October 25th, 1825 Johann Strauss II was born to composer Johann Strauss, and Maria Anna Streim who supported his musical career throughout his life. His father, whom Strauss Jr. surpassed in productivity and popularity, preferred for his son to have taken up a career in banking. Which Strauss II did, while secretly studying the violin with Franz Amon, who happened to be the First Violinist in Strauss Sr.’s orchestra.
Strauss Sr. eventually left the family and Strauss the younger fully and openly embraced life as a musician. At seventeen, he conducted a band in a Viennese restaurant. A year later, he formed his own band and found himself in competition with his father. He also began to write at this time, going on to compose over 250 works. After his father’s death, Strauss Jr. fused his father’s orchestra with his own, and his conducting and composing caught the attention of the likes of Brahms, Wagner, and Verdi.

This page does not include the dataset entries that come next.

First-principles data

Formula  Space group  Case  Method  Work function [eV]
Ta2Mo3  R-3m  (0001) surface, 4.6 Å film  HSE12s  3.51
NiAl₅ intermetallic  P3̄m1  (101̄0) surface plane, 4.9 Å film  MS0  4.11
tin monoarsenide  P6₃/mmc  (101̄0) surface plane, 6.9 Å film  GGA-PBEsol  4.73
Ca₄Ir intermetallic  I4₁/amd  (001) surface plane, 8.1 Å film  r²SCAN+SOC  2.73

First-principles data

| Crystal | Symmetry | Case | Functional | Result |
|---|---|---|---|---|
| cubic ZrCoNiIn | No. 216 | - | BEEF-vdW | magnetic moment 0.3 μB/atom |
| tetragonal VCo₃Ga₂ | No. 123 | (110) slab, film 11.4 angstroms in thickness | vdW-DF2 | density of states within about 0.2 eV of the Fermi level 0.827 states/eV per atom |
| tetragonal BaLaTi₂O₆ | No. 123 | neutral Ti vacancy, 30-site supercell | HSE06 | density of states within about 0.4 eV of the Fermi level 0.292 states/eV per atom |
| hexagonal VNiGa | No. 187 | (112̄0) slab, film 4.1 angstroms in thickness | MACE-MPA-0 (machine-learned potential) | surface energy 1.7 J/m2 |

The point defect Vac_Cu in AgCu₂SbS₄ (I4̄2m, #121) (at the chemical potential limit most favorable to the defect) was studied in r²SCAN with HSE06 band edges, where its E_form (EF at midgap) equals 0.33 eV.

SrYAgSe₃(010) surface (Cmcm, #63) (outermost layer Sr, subsurface 2 Se, from the bulk band edges) was studied in HSE, where its conduction band minimum below the vacuum level equals 1.47 eV.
DFT results

## Nb3Ru (space group Cmcm, #63), (001) face, d_slab = 4.5 Å
GGA-PBEsol results
surface energy σ: 2.59 J m⁻²

## CoPt2 (space group I41/amd, #141), (110) face, d_slab = 6.7 Å
PET-OMat-S (machine-learned potential) results
surface energy σ: 2.17 J m⁻²

## ScAuZnIn (space group F-43m, #216), (110) face, d_slab = 9.4 Å
optB88-vdW results
remark: doubtful: it includes the strain energy of another functional's geometry
surface energy σ: 0.97 J m⁻²

## Mg6MnGa2 (space group P-62m, #189), (10-10) face, d_slab = 20.8 Å
HSE06 results
remark: not the ground state; doubtful: it includes the strain energy of another functional's geometry
surface energy σ: 0.69 J m⁻²

## ScIn2AlN4 (space group I-4, #82), (100) face, d_slab = 9.6 Å
r²SCAN+D3(BJ) results
surface energy σ: 3.20 J m⁻²

## HfPd4Zn5 (space group P4/mmm, #123), (101) face, d_slab = 9.1 Å
GGA-PBEsol results
surface energy σ: 1.80 J m⁻²

## CrP4 (space group C2/c), (001) surface, 5.3 Å film
PET-OMat-S (machine-learned potential) results
surface energy σ: 0.78 J m⁻²

## Mn2Fe5Co (space group R3m), (11-20) surface, 6.0 Å film
GGA-PBEsol results
remark: doubtful
surface energy σ: 3.27 J m⁻²

## NiTaO4 (space group I41md, #109), (110) face, d_slab = 7.0 Å
r²SCAN+rVV10 results
remark: doubtful: it includes the strain energy of another functional's geometry
surface energy σ: 1.32 J m⁻²

## AcCuTeO6 (space group P312, #149), (11-20) face, d_slab = 5.2 Å
GGA-PBEsol results
surface energy σ: 0.86 J m⁻²

## ordered SnS0.2Se0.8 (space group I4/mmm, #139), (100) face, d_slab = 8.4 Å
PET-MAD-S 1.6 (machine-learned potential) results
surface energy σ: 0.15 J m⁻²

## BaPd2Al5 (space group Immm), (100) surface, 10.4 Å film
r²SCAN+rVV10 results
surface energy σ: 1.33 J m⁻²

## TiAgZnIn (space group P4mm), (110) surface, 4.2 Å film
GGA-PBEsol results
surface energy σ: 1.23 J m⁻²

## PtIn5 (space group I4/mcm, #140), (110) face, d_slab = 7.0 Å
HSE06 results
remark: doubtful: it includes the strain energy of another functional's geometry
surface energy σ: 0.56 J m⁻²

## Pd2AgSn4 (space group R-3m, #166), (10-11) face, d_slab = 7.5 Å
MACE-MPA-0 (machine-learned potential) results
surface energy σ: 0.56 J m⁻²

## SrAu2Al2 (space group I4/mmm, #139), (100) face, d_slab = 4.3 Å
rev-vdW-DF2 results
remark: doubtful: it includes the strain energy of another functional's geometry
surface energy σ: 1.18 J m⁻²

Simulation summary

According to PW91, a (10-10) slab of L11 NiCu (5.7 Å thick film) has a near-Fermi-level density of states (DOS, window half-width ≈ 0.2 eV) of 1.044 states/eV per atom, a spin polarization P close to the Fermi level of -61.79 % and a maximum spin magnetic moment on a single atom of 0.642 μB. According to vdW-DF-C09, a (100) slab of AgIn (#12) (12.2 Å thick film) (remark: doubtful) has a near-Fermi-level density of states (DOS, window half-width ≈ 0.2 eV) of 0.324 states/eV per atom. At the GGA-PBEsol level, a (111) slab of CoAl3 (#221) (13.0 Å thick film) shows a near-Fermi-level density of states (DOS, window half-width ≈ 0.2 eV) of 0.453 states/eV per atom. According to PBEsol+SOC, a (0001) slab of ω-Zr (#191) (11.4 Å thick film) has a near-Fermi-level density of states (DOS, window half-width ≈ 0.2 eV) of 1.257 states/eV per atom. At the BLYP level, a (10-10) slab of RuNi2Si6 (#164) (10.0 Å thick film) shows a near-Fermi-level density of states (DOS, window half-width ≈ 0.2 eV) of 0.322 states/eV per atom. According to RPBE, the (11-20) surface of NiZnGaBi (P3m1) (8.1 Å film) has a near-Fermi-level density of states (DOS, window half-width ≈ 0.2 eV) of 0.474 states/eV per atom. According to LDA, WNi (#123) has a near-Fermi-level density of states (DOS, window half-width ≈ 0.2 eV) of 0.920 states/eV per atom and a Fermi velocity averaged over the Fermi surface of 4.232 10⁵ m/s. According to r²SCAN, W2MoGe2Si4 (Fmm2) has a near-Fermi-level density of states (DOS, window half-width ≈ 0.2 eV) of 0.090 states/eV per atom. At the GGA-PBEsol level, a thin (010)-oriented layer of TiPtSi2 (thickness: approx. 11 Å, indexing: ordered cell) shows a near-Fermi-level density of states (DOS, window half-width ≈ 0.2 eV) of 0.756 states/eV per atom. According to GGA-PBE, the (110) surface of HfNbC2 (P4/mmm) (6.9 Å film) has a near-Fermi-level density of states (DOS, window half-width ≈ 0.2 eV) of 0.271 states/eV per atom. At the GGA-PBE level, the (100) surface of Pt2GeSi (Pmn21) (3.6 Å film) shows a near-Fermi-level density of states (DOS, window half-width ≈ 0.2 eV) of 0.495 states/eV per atom. At the GGA-PBE level, a (001) slab of B1 InAs (14.4 Å thick film) shows a near-Fermi-level density of states (DOS, window half-width ≈ 0.2 eV) of 0.641 states/eV per atom.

Q: What does GGA-PBEsol give for Ga2AlAs3 (010) (Cmc21, #36) (d_slab = 10.4 Å)?
A: The specific surface energy is 0.6 J m-2.

Q: What does MACE-MPA-0 (machine-learned potential) give for HfTiN2 (010) (Pmmn, #59) (d_slab = 4.4 Å)?
A: The specific surface energy is 1.4 J m-2.

Task: estimate the GGA-PBEsol result for the (010) surface of GaAlO3 (Cc) (8.4 Å film).
Answer: specific surface energy 1.1 J m-2

Task: estimate the r²SCAN result for TiVSi4 (010) (Amm2, #38) (d_slab = 5.2 Å).
Answer: specific surface energy 2.0 J m-2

First-principles data

Co3Al2Fe (space group P-3m1) | PET-OMat-S (machine-learned potential) | bulk modulus: 181 GPa
KLiBi2O6 (space group R32) | DFT-PBE | calculated band gap: 0.28 eV
InGaAsSb (space group P3m1), neutral In-on-Ga antisite, 36-atom cell, from the pure elements | DFT-r2SCAN (remark: doubtful: it includes the strain energy of another functional's geometry) | formation energy: 0.19 eV
In3GaSb4 (space group Cm), (0 1 0)-oriented surface, 4.6 Å film | DFT-PBE | mean distance to the nearest neighbour: 2.748 Å | distance between the film's outermost nuclei: 3.246 Å | shortest distance between two atoms: 2.645 Å
LiBeIrCu (space group F-43m) | r²SCAN+rVV10 | density of states within about 0.4 eV of the Fermi level: 0.248 states/eV per atom
Pt4GeSi3 (space group Pm), neutral interstitial H (H(i)), 32-atom cell | DFT-PBE | density of states within about 0.4 eV of the Fermi level: 0.267 states/eV per atom
CsLiCl2 (space group P4/nmm) | DFT-PBEsol | volume: 27.4 Å³ per atom
ZrHfSi2 (space group P21/m), Ga substituting for Si (next to 3 Hf, 2 Si and 4 Zr), 1 in 16 | DFT-PBEsol | density of states within about 0.4 eV of the Fermi level: 0.304 states/eV per atom
Pd4Se (space group P-421c), (001) surface, 5.6 Å film | DFT-r2SCAN | surface energy: 1.09 J/m²
SnGe4 (space group C2/m) | DFT-PBE | shortest distance between two atoms other than H: 2.500 Å
GaAlO3 (space group R3c), (11-20) surface, 9.9 Å film | HSE06@PBE | ionization potential: 8.42 eV
Ta2RuCo (space group P4/mmm), (1 1 0)-oriented surface, 8.5 Å film | PBE+rVV10L (remark: doubtful: it includes the strain energy of another functional's geometry) | surface energy: 2.46 J/m²
CdSiN2 (space group R3m), Cu at the Cd position (Cu(Cd)), 1 in 7 | r²SCAN+rVV10 (remark: doubtful: it includes the strain energy of another functional's geometry) | substitution energy: -0.06 eV
HfTaSe3Te (space group Pm) | PBE+D3(BJ) | density of states within about 0.4 eV of the Fermi level: 0.410 states/eV per atom
zinc-blende CdTe (space group F-43m) | DFT-HSE06 | calculated band gap: 1.42 eV [measured: band gap 1.45 eV (bulk)]
orthorhombic PtSi (space group Pnma), (100) surface, 14.0 Å film | DFT-PBEsol | work function: 5.07 eV [measured: PtSi (Pnma): work function 5.4 eV (300 K)]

We ran DFT (PBEsol) on tetragonal Al$_2$Ti$_5$W (space group P$\bar{4}$m2) and found that its density of states within about 0.2 eV of the Fermi energy is 1.516 states/eV per atom and its largest atomic spin magnetic moment is 0.000 μ_B.

When hexagonal PdUZn (space group P$\bar{6}$2m) is calculated with r2SCAN meta-GGA (remark: not the ground state), the density of states within about 0.2 eV of the Fermi energy is 1.059 states/eV per atom, the spin polarization ratio near the Fermi energy is 32.29 % and the largest atomic spin magnetic moment is 2.397 μ_B.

Simulation summary

crystal; symmetry; theory; mixing energy relative to Ca2ZnN2 and Sr2ZnN2 in the I4/mmm structure [meV atom⁻¹]
SrCa3Zn2N4; Amm2, orthorhombic; DFT-LDA; 25.18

{"formula": "rhombohedral rubidium yttrium sulfide RbYS2", "sg": "R-3m", "xc": "DFT (PBE)", "net spin moment [Bohr magnetons per atom]": 0.00}
{"formula": "rhombohedral cesium copper indium bromide Cs2CuInBr6", "sg": "R-3m", "xc": "r2SCAN+rVV10", "net spin moment [Bohr magnetons per atom]": 0.00}
{"formula": "tetragonal Sr2NiSbO6", "sg": "I4/m", "xc": "r2SCAN+U", "density [g cm⁻³]": 6.17, "decomposition energy (negative if stable) [meV atom⁻¹]": 30}
{"formula": "tetragonal lithium yttrium scandium silicide Li4YScSi4", "sg": "P4/mmm", "xc": "DFT (PBE)", "density [g cm⁻³]": 2.64, "decomposition energy (negative if stable) [meV atom⁻¹]": 64, "atomization energy per atom [eV/atom]": 3.75, "N(EF) [per eV per atom]": 0.29}
{"formula": "tetragonal RbICl4", "sg": "I4/mcm", "xc": "DFT (PBE)", "computed direct gap Eg^dir [eV]": 2.34}
{"formula": "cubic rubidium zinc antimonide RbZn3Sb3", "sg": "Pm-3n", "xc": "r2SCAN+rVV10", "V/N [Å³ per atom]": 29.4}
{"formula": "NaCl-type KH", "xc": "HSE06 hybrid DFT", "computed direct gap Eg^dir [eV]": 4.50}
{"formula": "tetragonal thallium lead bismuth oxide TlPb2BiO4", "sg": "P4/nmm", "xc": "r2SCAN+rVV10", "V/N [Å³ per atom]": 26.4}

r2SCAN run on hexagonal Er6MnTe2 (P-62m, No. 189) (remark: 4f moments left out) finished: net magnetization = 0.11 μ_B/atom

crystal, symmetry, case, functional, remark, result
HfSnO4, "P4/mmm, No. 123", -, DFT (PBEsol), -, heat of formation -2.55 eV per atom
Ba3SrMo4O16, "P1, No. 1", "biaxially strained by +1.5% in the (010) plane, cell otherwise fixed", DFT (PBEsol), doubtful, average electron effective mass 2.32 m0
KAg3Se2, "C2/m, No. 12", "biaxially strained by +2.4% in the (010) plane, cell otherwise fixed", DFT (PBEsol), -, total energy per atom referenced to zero strain 5.889 meV atom⁻¹; mean in-plane stress (negative in compression) 1.616 GPa
Ag3Zn3Ga2, Amm2, -, MACE-MPA-0 (machine-learned potential), -, Hill-averaged shear modulus GH 14.92 GPa; Hill-averaged Young's modulus 41.71 GPa; ν_VRH 0.398; polycrystalline longitudinal sound velocity 3.272 km/s; polycrystalline shear wave velocity 1.345 km/s; ΘD (elastic) 177.7 K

First-principles data

Ni3Pb (I4/mmm); AM05; calculated E_gap: 0.0 eV
TaN (I4_1md), +2.4% biaxial strain in (001), no Poisson relaxation; HSE06; calculated E_gap: 1.1 eV [lab value: unstrained TaN (ε, hexagonal, P-62m): band gap 0 eV (a metal, no gap)]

Calculated properties

| Formula | Symmetry | Case | Method | Remark | Result |
|---|---|---|---|---|---|
| TiNiCu(110) surface | I4mm | 6.5 Å thick film | GGA-PBE | doubtful: it includes the strain energy of another functional's geometry | surface energy σ 1.93 J m-2 |
| ordered Zr0.5Ti0.5Cl3 | P-31m | Se substituting for Cl (Se_Cl), dopant: Se, 5.56% | PBE+D3(BJ) | - | total magnetization of the cell 0.469 Bohr magnetons; largest atomic spin magnetic moment 0.195 Bohr magnetons |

Calculated properties

[HSE06] B5PAsSb3 (R3m, #160): theoretical band gap = 1.12 eV
[PBEsol] CaLaIr (P3m1, #156) (remark: without LO-TO splitting): highest zone-center phonon = 184 cm-1
[r2SCAN+D3(BJ)] AgF2H (P63/mmc, #194): static dielectric constant = 9.5
[HISS] ordered In0.75Al0.25As (Amm2, #38): volume = 26.5 Å³/atom
[MS-B86bl] Nb3TiRh2 (P4mm, #99), on the lattice of Hf3TiRh2: density of states within about 0.2 eV of the Fermi level = 1.161 states/eV per atom
[HISS] Ag2CdGeSe2Te2 (Fmm2, #42), on the lattice of Ag2CdSiSe2Te2: theoretical band gap = 0.78 eV
[r2SCAN] MgSn4Se5 (R-3m), +1% biaxial strain in the (0001) plane, other dimensions held: density of states within about 0.2 eV of the Fermi level = 0.016 states/eV per atom, energy relative to the unstrained cell = 1.950 meV/atom, mean in-plane stress, positive in tension = 1.184 GPa
[OFR2] LiZrNO (Pmmn, #59): electron effective mass = 0.70 m_e
[PBEsol] ordered Cd0.5Hg0.5Te (P-4m2, #115), 3 + 3 superlattice: volume = 34.4 Å³/atom
[r2SCAN+rVV10] Sr2CdI6 (C2/m, #12): theoretical smallest direct gap = 2.756 eV
[r2SCAN] ordered KNa0.5Li0.5S (P-4m2, #115): volume = 23.8 Å³/atom
[HSE06] SrCuSn3 (I4mm, #107): volume = 26.2 Å³/atom
[optB86b-vdW] Pd5InSb (P4/mmm, #123): volume = 17.3 Å³/atom
[HSE06] BaCuGaSn2 (I4mm): formation energy = -0.45 eV/atom
[HSE06] Fr2Ga2Sb2O (C2/m, #12): formation energy = -0.74 eV/atom
[TPSS] TaPt2 (Immm), +2.4% shear strain between [100] and [010]: density of states within about 0.2 eV of the Fermi level = 0.522 states/eV per atom, mean Fermi velocity = 6.069 10⁵ m/s
[r2SCAN] B3 ZnO, -2.4% uniaxial strain along [110]: lowest optical phonon at the zone centre (negative if imaginary) = 386.4 cm⁻¹
[PET-OMat-S (machine-learned potential)] B2CSe (I-42d, #122), on the lattice of B2CS (remark: without LO-TO splitting): highest zone-center phonon = 1090 cm-1
[HSE12+SOC] LaAuZnGa2 (I-4m2), on the lattice of LaCuZnGa2: density of states within about 0.2 eV of the Fermi level = 0.268 states/eV per atom
[HISS] Mg3ZnSe4 (I-42m): theoretical band gap = 3.77 eV
[EAM (force field)] Pt3Pd2Cu (P-3m1, #164): lowest optical phonon at the zone centre (negative if imaginary) = 39.97 cm⁻¹
[rMGGAC] GaAl2Te3 (C2/m, #12): hole mass (harmonic mean over directions) = 0.546 m_e
[r2SCAN+D3(BJ)-ATM] LaNaOSe (P4/nmm, #129): volume = 21.0 Å³/atom
[PBEsol] TaZr3C2N2 (P-6m2, #187), on the lattice of TaNb3C2N2: resistivity from phonons at 300 K (in the basal plane) = 26.58 μΩ cm, resistivity from phonons at 300 K (along c) = 18.88 μΩ cm, electron-phonon coupling constant λ = 0.587, electrons' mean free path at 300 K = 6.627 nm
[r2SCAN+rVV10] Cd3Zn4Se7 (R3m): electron effective mass = 0.11 m_e
[AM05] Mn3Fe5 (R32, #155): density of states within about 0.2 eV of the Fermi level = 1.827 states/eV per atom, spin polarisation near the Fermi level = 13.25 %, largest spin moment on one atom = 2.566 μB
[B3PW91] ordered Sn0.125Si0.875 (Amm2, #38), +2.25% uniaxial strain along [001], other dimensions held: theoretical smallest direct gap = 1.495 eV
[HSE06] BeZnTe2 (Pmc21, #26): formation energy = -0.53 eV/atom
[GW (G0W0 from HSE06)] KHBrI (Pm, #6): theoretical band gap = 6.42 eV
[rSCAN] RbMgAuS2 (Cmme, #67) (remark: doubtful: it includes the strain energy of another functional's geometry): formation energy = -1.18 eV/atom
[rSCAN] BaAgP (P-6m2, #187), -3% uniaxial strain along [0001]: theoretical smallest direct gap = 0.921 eV
[r2SCAN] PtNiGeSi (Pmc21, #26): electron-phonon coupling constant λ = 0.265, electrons' mean free path at 300 K = 10.58 nm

Strauss II produced over 500 musical compositions including waltzes, galops, polkas and quadrilles, “The Blue Danube” being among his most famous. Through his 150 waltzes, he revolutionized the art form from lowly peasant dance to revered entertainment at the royal Habsburg court and was forever more dubbed the “waltz king”.
The Later Years
Married three times, Strauss Jr.’s most notable union was his first, with singer Henriette Treffz. Together they toured Russia and England, an adventure that would extend his reputation. He turned over his orchestra to his musically inclined brothers, Josef and Eduard, for a time to focus on composition; specifically the Viennese waltz and operetta. “Die Fledermaus” is arguably his most popular opera, written during this time. The 1870s were also a period of loss for Strauss II, his mother, brother Josef, and wife all died within several years of each other. His final ballet “Aschenbrödel” (Cinderella”), was left unfinished when Strauss II succumbed to pneumonia on June 3, 1899 in Vienna. Composer Josef Bayer finished it in 1900.